On Monday, the Senate Appropriations Committee restored funds for the college’s $31.2 million academic building. House budget writers had reduced the project to $25 million.

At a Greater Hall Chamber of Commerce breakfast Tuesday, Gainesville State President Martha Nesbitt said that during the past 10 years, the college has averaged about 11 percent growth each year. That makes the college the fastest-growing institution in the University System of Georgia’s 35 schools.

If the funding had not been restored, she said she would have had to consider limiting enrollment at the Gainesville campus for the fall 2011 semester.

"I can’t tell you how much we need this building," she said. "We are running out of room."

Nesbitt said since she capped enrollment at the college’s Oconee campus, the Oakwood campus has grown 16 percent.

She said she’s been trying to get funding for the $31.2 million academic building since 2002. Gainesville State faculty helped design the building that will house classrooms, labs and professor office space. She said with the design already in place, the proposed $6.2 million cut would have stymied the project.

"You can’t just kind of lop off a wing, you’ve got to go back and redesign," she said.

She said the state funding can’t come soon enough. "If we get the funding July 1, you’ll see people out there with shovels July 2," she said.

Gainesville State isn’t the only school experiencing an increase in enrollment.
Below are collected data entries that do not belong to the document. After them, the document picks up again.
Li 12.838 7.441 -4.565
Li 0.011 11.832 -4.572
Li 10.188 11.863 -4.588
Li 12.832 16.294 -4.563
Li 7.802 16.498 -4.513
Li 4.715 11.65 -4.261
Ta 7.623 13.421 -3.963
Ta 12.827 4.488 -3.871
Ta 0 8.874 -3.884
Ta 5.159 8.859 -3.911
Ta 10.238 8.909 -3.91
Ta -2.501 13.301 -3.947
Ta 12.842 13.312 -3.88
Ta 2.529 13.392 -3.874
Ta 10.289 17.8 -3.889
Ta 15.421 17.754 -3.899
Ta 7.747 4.411 -3.842
Ta 10.436 -0.066 -3.665
O 10.936 1.82 -3.227
Li 13.012 1.41 -2.976
O 13.864 3.139 -2.958
O 10.875 10.446 -2.958
O -1.531 11.984 -2.957
O 8.673 12.091 -2.96
O 8.693 -0.222 -2.881
O 5.794 1.546 -2.949
O 3.549 3.107 -2.938
O 6.051 4.251 -2.927
O 11.242 4.299 -2.86
O 3.224 5.96 -2.913
O 8.347 5.994 -2.929
O 13.512 6.012 -2.934
O 6.126 7.549 -2.911
O 1 7.564 -2.916
O 11.267 7.601 -2.936
O -1.652 8.682 -2.918
O 3.481 8.661 -2.941
O 8.598 8.701 -2.93
O 13.763 8.713 -2.937
O 0.657 10.414 -2.921
O 5.703 10.432 -2.925
O 16.064 10.432 -2.915
O 13.849 12.017 -2.92
O 3.513 12.052 -2.872
O 16.341 13.145 -2.876
O 0.872 13.163 -2.913
O 11.19 13.152 -2.923
O -1.947 14.85 -2.922
O 3.214 14.884 -2.898
O 8.352 14.916 -2.88
O 13.485 14.853 -2.925
O 16.42 16.413 -2.941
O 0.99 16.457 -2.918
O 11.28 16.47 -2.935
O 13.775 17.547 -2.932
O 3.466 17.585 -2.923
O 8.633 17.595 -2.935
O 10.915 19.334 -2.929
O 8.719 3.167 -2.844
O 6.045 13.186 -2.832
O 6.112 16.523 -2.832
Li 7.671 10.424 -2.353
Li 5.138 5.93 -2.253
Li 15.428 5.929 -2.261
Li 2.575 10.364 -2.259
Li 12.824 10.396 -2.273
Li -0.031 14.839 -2.252
Li 10.261 14.832 -2.289
Li 7.689 19.255 -2.289
Li 7.748 1.506 -2.239
Li 0.022 5.921 -2.237
Li 10.26 5.894 -2.232
Li 15.395 14.807 -2.227
Li 5.125 14.854 -2.235
Ta 0.012 2.968 -1.595
Ta 5.122 2.993 -1.614
Ta 2.585 7.424 -1.581
Ta 7.705 7.415 -1.586
Ta 12.843 7.439 -1.593
Ta 17.998 7.436 -1.558
Ta 0.005 11.858 -1.587
Ta 5.14 11.895 -1.552
Ta 10.224 11.882 -1.621
Ta 2.56 16.3 -1.578
Ta 7.712 16.282 -1.581
Ta 12.864 16.281 -1.579
Ta 5.159 20.693 -1.619
Ta 10.46 2.83 -1.548
Ta 15.464 11.839 -1.533
O 1.967 0.034 -0.714
O 4.155 1.607 -0.679
O 12.197 8.975 -0.655
O 4.152 19.382 -0.653
O 1.702 20.48 -0.704
O 1.649 2.771 -0.613
O 6.707 2.792 -0.578
O 4.462 4.504 -0.642
O 9.669 4.489 -0.607
O 1.575 6.112 -0.626
O 6.707 6.075 -0.631
O 11.846 6.148 -0.605
O 4.23 7.213 -0.626
O 9.338 7.214 -0.621
O 14.494 7.227 -0.629
O 7.039 8.943 -0.623
O 17.404 8.946 -0.579
O 1.934 8.953 -0.622
O 4.134 10.541 -0.607
O 9.249 10.544 -0.646
O 14.41 10.526 -0.622
O 17.054 11.57 -0.581
O 1.642 11.657 -0.615
O 6.78 11.662 -0.617
O 11.894 11.66 -0.65
O 4.459 13.391 -0.571
O 9.609 13.402 -0.634
O 14.788 13.383 -0.595
O 1.565 14.968 -0.618
O 6.7 14.987 -0.591
O 11.84 14.961 -0.633
O 4.208 16.089 -0.608
O 9.368 16.128 -0.605
O 1.898 17.808 -0.625
O 7.069 17.841 -0.607
Li 7.748 4.437 -0.023
Li 2.552 4.475 0.038
Li 5.133 8.887 0.048
Li 10.29 8.878 0.027
Li 15.475 8.93 0.028
Li 7.713 13.344 0.026
Li 12.852 13.338 0.004
Li 5.158 17.771 0.013
Li 2.624 22.186 -0.048
Li 2.548 13.339 0.083
Ta 5.145 5.927 0.721
Ta 10.244 5.861 0.684
Ta 2.584 10.384 0.725
Ta 7.706 10.363 0.711
Ta 12.829 10.406 0.693
Ta 5.132 14.824 0.742
Ta 10.277 14.838 0.709
O 10.918 7.464 1.64
O 11.193 10.158 1.639
O 3.498 5.723 1.67
O 5.776 7.458 1.655
O 8.7 9.044 1.659
O 3.578 9.064 1.699
O 13.835 9.071 1.67
O 6.064 10.182 1.689
O 8.345 11.905 1.674
O 6.124 13.493 1.709
O 8.624 14.619 1.657
O 5.796 16.347 1.695
Li 7.686 7.411 2.327
Li 10.274 11.808 2.302
Li 5.123 11.853 2.497

A periodic cell (Li38O113SiTa38), relaxed in r2SCAN:
190
Lattice="7.706 10.3812 4.6005 12.8434 -1.483 -4.6005 -5.1374 11.8642 -4.6005" pbc="T T T"
O 8.416 8.904 -7.668
O 6.129 10.364 -7.694
O 8.662 11.531 -7.68
Li 5.112 8.856 -6.871
Li 10.343 8.867 -6.902
Ta 7.792 10.178 -6.269
Ta 10.271 5.946 -6.194
Ta 2.562 10.385 -6.194
Ta 10.259 14.81 -6.15
Si 6.663 12.27 -5.811
O 9.652 16.41 -5.253
O 12.205 2.962 -5.169
O 9.259 4.623 -5.235
O 6.785 5.711 -5.222
O 11.909 5.711 -5.213
O 4.493 7.451 -5.225
O 9.62 7.473 -5.243
O 6.711 8.993 -5.204
O 1.561 9.066 -5.23
O 11.843 9.052 -5.226
O 4.178 10.132 -5.209
O -0.915 10.19 -5.223
O 9.376 10.188 -5.209
O 1.934 11.926 -5.223
O 12.195 11.902 -5.216
O 4.079 13.571 -5.216
O 11.961 14.623 -5.247
O 11.855 17.967 -5.22
O 6.714 14.836 -5.092
O 9.377 13.628 -5.035
Li 10.251 3.033 -4.642
Li 2.574 7.428 -4.57
Li 12.841 7.421 -4.564
Li -5.085 11.835 -4.606
Li 0.015 11.851 -4.567
Li 10.23 11.885 -4.582
Li 12.815 16.296 -4.569
Li 7.708 7.377 -4.536
Li 7.747 16.37 -4.531
Li 4.837 11.781 -4.33
Ta 10.253 -0.183 -3.972
Ta 7.722 4.433 -3.874
Ta 12.857 4.456 -3.884
Ta 0.009 8.894 -3.894
Ta 5.154 8.893 -3.885
Ta 10.271 8.907 -3.882
Ta -2.515 13.323 -3.901
Ta 12.837 13.342 -3.889
Ta 2.534 13.375 -3.882
Ta 7.659 13.37 -3.858
Ta 15.403 17.731 -3.941
Ta 10.262 17.8 -3.884
Li 12.972 1.443 -3.4
O 8.764 3.101 -2.956
O 8.654 11.993 -2.955
O 8.653 -0.203 -2.915
O 5.791 1.544 -2.938
O 3.558 3.12 -2.938
O 13.864 3.12 -2.93
O 6.065 4.247 -2.923
O 11.189 4.171 -2.937
O 3.212 5.966 -2.92
O 8.359 5.976 -2.923
O 13.479 5.972 -2.917
O 1.006 7.574 -2.925
O 6.137 7.571 -2.911
O 11.278 7.568 -2.939
O -1.641 8.687 -2.924
O 3.492 8.676 -2.924
O 8.625 8.687 -2.931
O 13.764 8.685 -2.93
O 0.655 10.435 -2.924
O 10.916 10.427 -2.919
O 16.061 10.424 -2.899
O 5.744 10.457 -2.934
O -1.546 11.997 -2.932
O 13.867 12.039 -2.919
O 3.538 12.057 -2.902
O 11.194 13.137 -2.922
O 0.897 13.164 -2.92
O 16.345 13.158 -2.877
O -1.936 14.87 -2.906
O 3.219 14.898 -2.923
O 13.484 14.874 -2.925
O 8.33 15.007 -2.943
O 16.421 16.449 -2.948
O 1.006 16.466 -2.94
O 6.103 16.53 -2.875
O 11.277 16.483 -2.928
O 3.484 17.61 -2.918
O 8.625 17.645 -2.921
O 13.779 17.58 -2.929
O 10.919 19.347 -2.944
O 6.045 13.205 -2.751
O 11.148 1.25 -2.589
Li 7.751 1.486 -2.274
Li 5.139 5.94 -2.272
Li 15.398 5.915 -2.251
Li 0.014 5.96 -2.278
Li 10.283 5.952 -2.275
Li 2.588 10.384 -2.258
Li 7.68 10.374 -2.276
Li 12.852 10.393 -2.281
Li 10.244 14.841 -2.348
Li 7.713 19.292 -2.256
Li -0.026 14.845 -2.249
Li 15.403 14.826 -2.249
Li 5.135 14.872 -2.241
Ta 0.02 2.976 -1.65
Ta 5.136 2.971 -1.611
Ta 18.003 7.34 -1.645
Ta 2.573 7.425 -1.589
Ta 7.708 7.411 -1.578
Ta 12.836 7.427 -1.586
Ta 0.009 11.856 -1.576
Ta 10.255 11.87 -1.602
Ta 15.436 11.865 -1.561
Ta 2.567 16.291 -1.597
Ta 7.715 16.312 -1.589
Ta 12.85 16.309 -1.586
Ta 5.15 20.752 -1.591
Ta 10.273 3.056 -1.502
Ta 5.14 11.915 -1.549
O 1.963 0.065 -0.699
O 4.143 1.634 -0.66
O 17.305 8.929 -0.681
O 4.147 19.41 -0.664
O 1.66 20.522 -0.683
O 1.606 2.782 -0.571
O 6.754 2.786 -0.611
O 4.476 4.501 -0.637
O 9.563 4.562 -0.627
O 1.55 6.09 -0.633
O 6.706 6.087 -0.633
O 11.821 6.101 -0.634
O 4.22 7.204 -0.636
O 9.352 7.246 -0.617
O 14.486 7.219 -0.632
O 1.918 8.94 -0.623
O 7.052 8.95 -0.629
O 12.199 8.96 -0.64
O 4.116 10.54 -0.616
O 9.261 10.548 -0.63
O 14.41 10.541 -0.628
O 19.56 10.596 -0.575
O 1.646 11.662 -0.609
O 6.773 11.653 -0.593
O 11.902 11.665 -0.632
O 17.081 11.672 -0.567
O 4.443 13.392 -0.552
O 9.603 13.403 -0.648
O 14.77 13.388 -0.605
O 1.578 14.981 -0.62
O 6.693 15.017 -0.604
O 11.84 14.983 -0.627
O 4.208 16.108 -0.615
O 9.357 16.13 -0.613
O 1.894 17.829 -0.648
O 7.064 17.878 -0.624
Li 7.677 4.476 0.049
Li 5.122 8.901 -0.017
Li 10.283 8.922 0.024
Li 15.359 8.877 0.018
Li 12.843 13.345 0.008
Li 7.693 13.355 -0.02
Li 5.163 17.797 0.01
Li 2.567 4.46 0.055
Li 2.546 13.346 0.071
Ta 5.11 5.903 0.701
Ta 10.274 5.968 0.736
Ta 2.582 10.38 0.715
Ta 7.708 10.361 0.711
Ta 12.839 10.393 0.704
Ta 5.127 14.845 0.724
Ta 10.286 14.841 0.691
O 5.795 7.46 1.643
O 11.196 10.171 1.646
O 3.501 5.742 1.671
O 10.953 7.494 1.652
O 3.57 9.036 1.66
O 8.712 9.045 1.663
O 13.847 9.073 1.667
O 6.061 10.186 1.682
O 8.362 11.899 1.684
O 6.136 13.502 1.671
O 8.621 14.637 1.668
O 5.795 16.359 1.694
Li 7.719 7.412 2.303
Li 10.292 11.826 2.315
Li 5.137 11.861 2.271

Relaxed surfaces of MgNi2O3 (Immm)

Miller indices refer to the conventional cell with roughly a = 3.0 Å, b = 4.2 Å, c = 8.8 Å. A slab's termination, or an adsorbate's site, needn't be the most stable one. Unless it was free, the lattice is the bulk crystal's, which may come from another functional.

A (010) slab with O2H added as an adsorbate (1 H, 16 Mg, 32 Ni and 50 O atoms, net moment 1 μB), relaxed in r2SCAN+U with the first 24 atoms held:
99
Lattice="5.9398 0 0 0 17.7084 0 0 0 20.6061" pbc="T T F"
O 1.482 1.478 5.9
O 4.452 1.476 5.9
Ni 2.966 2.954 5.938
Ni 5.939 2.955 5.939
O 1.481 4.429 5.928
O 4.451 4.429 5.928
Ni 2.969 5.905 5.942
Ni 5.937 5.905 5.941
O 1.482 7.38 5.899
O 4.452 7.38 5.897
O 1.483 10.33 5.9
O 4.453 10.331 5.9
Ni 2.966 11.805 5.937
Ni 5.935 11.806 5.937
O 1.486 13.283 5.927
O 4.455 13.284 5.928
Ni 2.966 14.758 5.941
Ni 5.936 14.759 5.94
O 1.483 16.235 5.898
O 4.452 16.234 5.9
Mg 2.966 0.001 5.966
Mg 5.936 0.003 5.967
Mg 2.97 8.853 5.968
Mg 5.939 8.855 5.967
Ni 1.482 1.484 8.006
Ni 4.452 1.483 7.996
O 2.965 2.952 8.005
O 5.939 2.952 8.005
Mg 1.482 4.424 8.008
Mg 4.452 4.423 8.008
O 2.967 5.897 8.009
O 5.937 5.897 8.009
Ni 1.483 7.365 7.992
Ni 4.453 7.365 7.992
O 2.968 8.852 8.021
O 5.937 8.852 8.021
Ni 1.483 10.336 7.996
Ni 4.453 10.337 7.996
O 2.968 11.806 8.005
O 5.938 11.806 8.005
Mg 1.483 13.28 8.005
Mg 4.453 13.28 8.004
O 2.968 14.748 8.009
O 5.938 14.748 8.009
Ni 1.482 16.221 7.991
Ni 4.452 16.223 7.993
O 2.966 17.705 8.021
O 5.939 17.706 8.022
Mg 0.004 0.003 10.102
Mg 2.961 0.003 10.101
O 1.482 1.462 10.134
O 4.452 1.464 10.095
Ni 0.003 2.933 10.113
Ni 2.962 2.933 10.113
O 1.483 4.428 10.087
O 4.452 4.428 10.08
Ni 2.967 5.907 10.113
Ni 5.938 5.906 10.113
O 1.483 7.381 10.098
O 4.453 7.381 10.098
Mg 2.968 8.848 10.099
Mg 5.937 8.848 10.099
O 1.483 10.322 10.102
O 4.453 10.322 10.102
Ni 2.968 11.791 10.108
Ni 5.938 11.791 10.108
O 1.483 13.276 10.086
O 4.453 13.275 10.085
Ni 2.968 14.763 10.11
Ni 5.937 14.763 10.11
O 1.482 16.228 10.095
O 4.453 16.229 10.094
Mg 1.483 4.417 12.144
Mg 4.453 4.419 12.129
Mg 1.483 13.271 12.136
Mg 4.453 13.27 12.136
Ni 4.453 1.466 12.155
O 2.977 2.949 12.183
Relaxed structures: Sc

Films of Sc with (0001) faces were cut to different thicknesses. Each has the bulk's composition, and bare surfaces. The in-plane lattice was held at the bulk's, and all atoms relaxed.

The (0001) surface of Sc (P63/mmc), 15.3 Å film, relaxed in PBEsol (Quantum ESPRESSO):
6
Lattice="3.2768 0 0 -1.6384 2.8378 0 0 0 25.7094" pbc="T T F"
Sc 1.638 0.946 6.565
Sc 0 1.892 9.03
Sc 1.638 0.946 11.581
Sc 0 1.892 14.128
Sc 1.638 0.946 16.679
Sc 0 1.892 19.145

The (0001) surface of Sc (P63/mmc), 20.3 Å film, relaxed in PBEsol (Quantum ESPRESSO):
8
Lattice="3.2768 0 0 -1.6384 2.8378 0 0 0 30.7932" pbc="T T F"
Sc 1.638 0.946 6.564
Sc 0 1.892 9.032
Sc 1.638 0.946 11.588
Sc 0 1.892 14.13
Sc 1.638 0.946 16.663
Sc 0 1.892 19.205
Sc 1.638 0.946 21.761
Sc 0 1.892 24.229

Ti 9.028 10.701 8.478
N 0.32 0.341 8.569
N 4.445 1.174 8.55
N 9.502 8.608 8.576
N 6.962 10.236 8.584
O 5.734 5.754 10.418
O 10.39 2.295 10.512
O 8.188 4.042 10.455
O 7.636 8.132 10.48
O 0.758 9.232 10.528
O 2.439 0.582 10.63
O 6.533 1.295 10.586
O 4.066 3.345 10.598
O 1.673 5.18 10.58
Hf 7.687 5.974 10.626
O 9.833 6.48 10.596
O 4.797 10.049 10.644
Hf 4.44 1.418 10.707
Hf 3.768 5.341 10.722
Hf 2.842 9.259 10.665
O 9.004 10.644 10.699
O 3.425 7.386 11.13
Hf 0.306 0.581 11.208
Hf 8.318 2.211 11.244
Hf 9.722 8.493 11.159
Hf 6.778 9.875 11.257
Hf 0.546 5.578 12.175
O 5.711 8.465 12.533
O 8.336 9.002 12.638
O 7.227 3.031 12.748
O 7.646 6.118 12.682
O 1.283 1.371 12.798
O 4.168 1.636 12.778
O 9.586 1.557 12.808
O 4.221 5.411 12.808
O 10.504 7.408 12.767
O 2.634 9.272 12.828
O -0.109 9.921 12.797
O 6.973 0.256 12.948
O 10.006 4.319 12.972
O 1.883 3.998 13.064
Hf 3.976 7.487 13.269
O 1.874 6.599 13.528
Hf 2.789 0.434 13.744
Hf 3.793 3.597 13.698
Hf 7.189 7.774 13.81
Hf 8.961 10.651 13.805
Hf 7.784 4.476 13.87
Hf 0.389 2.855 13.965
Hf 0.83 8.462 14.127
O 5.471 7.171 14.683
O 4.428 10.286 14.725
Hf 6.098 0.725 14.774
O 2.449 2.191 14.84
O 7.376 9.4 15.014
O 5.007 2.351 15.14
O 6.25 4.7 15.086
O 8.045 1.177 15.165
O 2.939 7.893 15.175
O 1.747 10.149 15.174
O 9.934 9.571 15.308
O 8.956 3.864 15.379
O 0.582 4.622 15.439
O 8.172 6.54 15.361
O -0.089 1.537 15.495
O 3.442 4.523 15.485
Hf 2.044 5.98 15.609
O 0.289 7.157 15.786
Hf 9.748 5.51 16.408
Hf 6.206 6.201 16.389
Hf 3.762 9.407 16.45
Hf 3.541 2.609 16.609
Hf 0.407 10.622 16.649
O 6.202 -0.037 16.734
Hf 9.032 2.285 16.652
Hf 8.016 9.617 16.937
O 3.291 0.662 17.076
O 4.794 7.757 17.121
O 9.334 0.412 17.409
O 7.359 2.412 17.672
O 10.196 3.63 17.705
O 7.681 5.262 17.699
O 2.101 6.369 17.68
O 1.979 9.29 17.71
O 5.019 5.194 17.807
O 7.261 7.869 17.844
O 4.938 2.513 18.042
O 2.37 3.596 17.989
O 10.132 9.097 17.985
O 1.022 1.091 18.124
O 10.059 6.407 18.273
Hf 0.8 7.743 18.532
O 4.49 9.875 18.486
Hf 5.954 0.822 18.675
Hf 6.399 3.85 18.688
O 7.568 10.407 18.852
Hf 3.292 5.227 18.951
Hf 2.677 0.104 19.057
Hf 0.685 2.88 19.123
Hf 5.387 8.093 19.056
Hf 8.317 6.515 19.408
Hf 9.522 10.381 19.595
O 9.743 1.597 19.793
O 3.8 7.046 19.934
O 6.83 2.117 20.077
O 6.385 6.628 20.09
O 0.709 10.036 20.104
O 4.438 1.005 20.195
O 4.698 4.218 20.229
O 7.627 4.541 20.235
O 8.651 8.478 20.191
O 1.957 1.633 20.421
O 2.069 4.362 20.405
O 1.153 7.087 20.396
O 10.345 3.821 20.552
O 5.958 9.34 20.61
O 3.058 9.643 20.762
Hf 8.538 2.804 20.869
O 9.368 6.251 21.197
Hf 3.437 2.846 21.488
Hf 0.447 5.358 21.508
Hf 5.75 5.371 21.682
Hf 1.507 -0.02 21.837
Hf 2.788 7.639 21.77
Hf 7.657 9.063 21.845
Hf 4.719 10.441 21.812
O 9.065 10.618 21.788
O 3.295 0.959 22.557
O 6.656 7.238 22.645
O 4.976 3.503 22.697
O 4.168 6.17 22.662
O 8.419 2.367 22.778
O 1.718 6.235 22.831
O 4.274 8.667 22.779
O 2.219 3.545 22.948
O 1.711 9.113 22.922
O 0.54 1.209 23.047
O 7.092 4.779 23.011
O 6.442 10.379 22.956
O 10.079 4.803 23.115
Hf 8.549 6.198 23.067
O 8.995 8.205 23.106
Hf 9.435 0.989 23.593
Hf 2.957 5.232 24.305
Hf 5.172 7.556 24.304
Hf 5.936 3.592 24.603
Hf 1.727 2.383 24.666
O 5.125 5.554 24.984
O 3.086 7.255 24.985
Hf 2.325 9.273 24.972
O 8.567 10.517 24.958
O 6.115 1.614 25.07
O 10.353 2.298 25.058
O 3.615 3.304 25.092
Hf 9.844 4.312 25.105
O 1.197 4.555 25.148
O 9.254 6.385 25.056
O 6.943 8.28 25.116
Hf 9.209 8.47 25.122
O 4.546 9.541 25.126
Hf 6.397 10.447 25.068
O 2.131 0.501 25.163
O 7.861 3.887 25.239
O 0.341 8.929 25.216
N 1.61 2.632 27.064
N 5.732 3.558 27.06
N 2.433 9.293 27.134
Ti 3.684 3.087 27.206
N 9.906 4.328 27.205
N 3.245 5.179 27.168
N 4.921 7.654 27.192
N 6.568 10.207 27.18

A periodic cell (HHf53N65O106Ti65), relaxed in r2SCAN:
290
Lattice="10.79 0 0 0 10.79 0 -0.3902 -0.1193 27.2244" pbc="T T T"
Ti 2.405 0.712 0.045
Ti 1.626 4.914 0.03
Ti 5.704 5.716 0.025
N 1.157 6.939 0.023
Ti 3.245 7.335 0.046
N 0.328 0.306 0.057
N 4.486 1.151 0.052
Ti 6.544 1.667 0.07
N 8.633 1.985 0.074
Ti 10.7 2.302 0.079
Ti 8.167 4.061 0.052
N 7.776 6.144 0.05
Ti 9.858 6.549 0.056
Ti 7.324 8.132 0.065
Ti 0.755 9.039 0.098
Ti 4.875 9.873 0.075
Ti 9.075 10.777 0.118
Ti 10.338 4.528 1.943
N 2.404 0.727 2.132
Ti 4.477 1.138 2.126
N 6.55 1.575 2.142
N 10.711 2.398 2.138
Ti 1.99 2.794 2.104
N 4.055 3.222 2.085
Ti 6.126 3.627 2.077
N 8.211 4.067 2.141
N 1.587 4.873 2.101
Ti 3.615 5.3 2.075
N 5.709 5.71 2.09
Ti 7.796 6.122 2.145
N 9.868 6.548 2.135
Ti 1.154 6.932 2.138
N 3.232 7.363 2.11
Ti 5.318 7.792 2.128
N 7.375 8.205 2.123
Ti 9.446 8.597 2.079
Ti 2.822 9.435 2.055
N 4.885 9.861 2.139
Ti 6.947 10.308 2.07
Ti 0.33 0.327 2.151
Ti 8.635 2.004 2.169
N 0.743 9.025 2.152
N 9.043 10.703 2.152
H 9.829 3.802 3.631
N 1.991 2.793 4.232
Ti 4.069 3.221 4.22
N 6.091 3.629 4.22
Ti 1.632 4.873 4.213
N 3.639 5.293 4.225
Ti 5.678 5.721 4.227
N 7.781 6.13 4.244
N 1.149 6.949 4.228
Ti 3.221 7.38 4.224
N 5.3 7.791 4.22
Ti 7.376 8.211 4.244
N 9.448 8.617 4.247
Ti 0.739 9.054 4.246
N 2.822 9.44 4.242
Ti 4.889 9.853 4.246
N 6.958 10.272 4.242
N 0.334 0.279 4.276
Ti 2.417 0.709 4.266
N 4.471 1.139 4.253
Ti 6.545 1.532 4.263
N 8.624 1.977 4.265
Ti -0.034 2.243 4.282
Ti 8.036 4.055 4.283
N 10.303 4.49 4.251
Ti 9.859 6.596 4.27
Ti 9.027 10.669 4.277
N 4.041 3.212 6.341
Ti 6.12 3.609 6.35
N 5.709 5.704 6.316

Linda Barrow, vice president for academic affairs at Lanier Technical College, said the college’s mission to provide students work force skills continues to draw more students as jobs remain scarce.

"We see folks on a daily basis who say, ‘I’ve been laid off, and I drove a fork lift for 30 years. I don’t know how to do anything else,’" she said.

Barrow said enrollment for Lanier Tech’s spring quarter began Monday. Compared to last quarter, she said Lanier Tech already has enrolled 11 percent more students and boasts 3,342 students as of Tuesday.

She said the college also is in the process of transitioning from a quarterly curriculum to a semester curriculum. Barrow said the school aims to complete the transition by January 2011. A semester-based curriculum will put the college in sync with Gainesville State and high schools to ease dual-enrollment and transfer issues.